THE PROBLEM:
Repeat the lines from the line with "Computed values" to the line with "DFT-r2SCAN run on" in the listing below, keeping both end lines and adding nothing.

SOURCE RECORDS:
╔══

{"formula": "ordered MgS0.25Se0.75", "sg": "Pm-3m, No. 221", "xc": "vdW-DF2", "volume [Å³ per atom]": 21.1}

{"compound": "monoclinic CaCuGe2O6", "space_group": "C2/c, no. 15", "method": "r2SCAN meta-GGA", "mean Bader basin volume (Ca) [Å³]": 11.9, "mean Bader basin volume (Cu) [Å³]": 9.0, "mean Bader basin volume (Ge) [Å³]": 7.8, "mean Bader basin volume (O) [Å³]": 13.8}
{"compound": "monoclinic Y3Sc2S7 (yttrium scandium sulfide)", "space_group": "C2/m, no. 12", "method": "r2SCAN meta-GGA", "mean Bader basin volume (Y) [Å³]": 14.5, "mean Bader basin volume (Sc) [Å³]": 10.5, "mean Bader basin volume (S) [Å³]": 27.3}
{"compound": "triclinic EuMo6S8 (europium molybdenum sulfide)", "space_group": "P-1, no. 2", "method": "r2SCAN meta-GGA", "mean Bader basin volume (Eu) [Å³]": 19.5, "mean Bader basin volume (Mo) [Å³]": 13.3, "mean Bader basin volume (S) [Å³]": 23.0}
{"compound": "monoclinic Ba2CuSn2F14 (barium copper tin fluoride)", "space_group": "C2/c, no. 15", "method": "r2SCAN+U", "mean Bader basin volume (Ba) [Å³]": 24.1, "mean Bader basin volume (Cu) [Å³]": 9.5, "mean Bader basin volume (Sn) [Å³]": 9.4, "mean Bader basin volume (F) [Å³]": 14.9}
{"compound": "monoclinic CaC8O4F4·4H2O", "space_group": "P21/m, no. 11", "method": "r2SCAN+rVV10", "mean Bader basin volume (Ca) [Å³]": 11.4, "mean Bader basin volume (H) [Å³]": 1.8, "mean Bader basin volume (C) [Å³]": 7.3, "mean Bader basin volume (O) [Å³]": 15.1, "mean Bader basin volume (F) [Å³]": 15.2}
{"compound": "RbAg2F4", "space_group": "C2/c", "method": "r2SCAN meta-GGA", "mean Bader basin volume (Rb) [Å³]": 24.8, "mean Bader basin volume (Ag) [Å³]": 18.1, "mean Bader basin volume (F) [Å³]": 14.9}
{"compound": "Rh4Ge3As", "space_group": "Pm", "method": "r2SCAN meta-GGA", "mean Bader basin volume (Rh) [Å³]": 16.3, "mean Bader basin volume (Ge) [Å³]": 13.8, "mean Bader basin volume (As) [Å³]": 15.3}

╚══
╔══

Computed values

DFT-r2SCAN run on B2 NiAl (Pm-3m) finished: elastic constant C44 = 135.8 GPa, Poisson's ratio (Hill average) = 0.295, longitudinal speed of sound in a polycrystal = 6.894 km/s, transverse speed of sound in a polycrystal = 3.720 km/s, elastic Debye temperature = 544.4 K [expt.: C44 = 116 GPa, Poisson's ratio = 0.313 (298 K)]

╚══

TASK RESPONSE:
Computed values

DFT-r2SCAN run on B2 NiAl (Pm-3m) finished: elastic constant C44 = 135.8 GPa, Poisson's ratio (Hill average) = 0.295, longitudinal speed of sound in a polycrystal = 6.894 km/s, transverse speed of sound in a polycrystal = 3.720 km/s, elastic Debye temperature = 544.4 K [expt.: C44 = 116 GPa, Poisson's ratio = 0.313 (298 K)]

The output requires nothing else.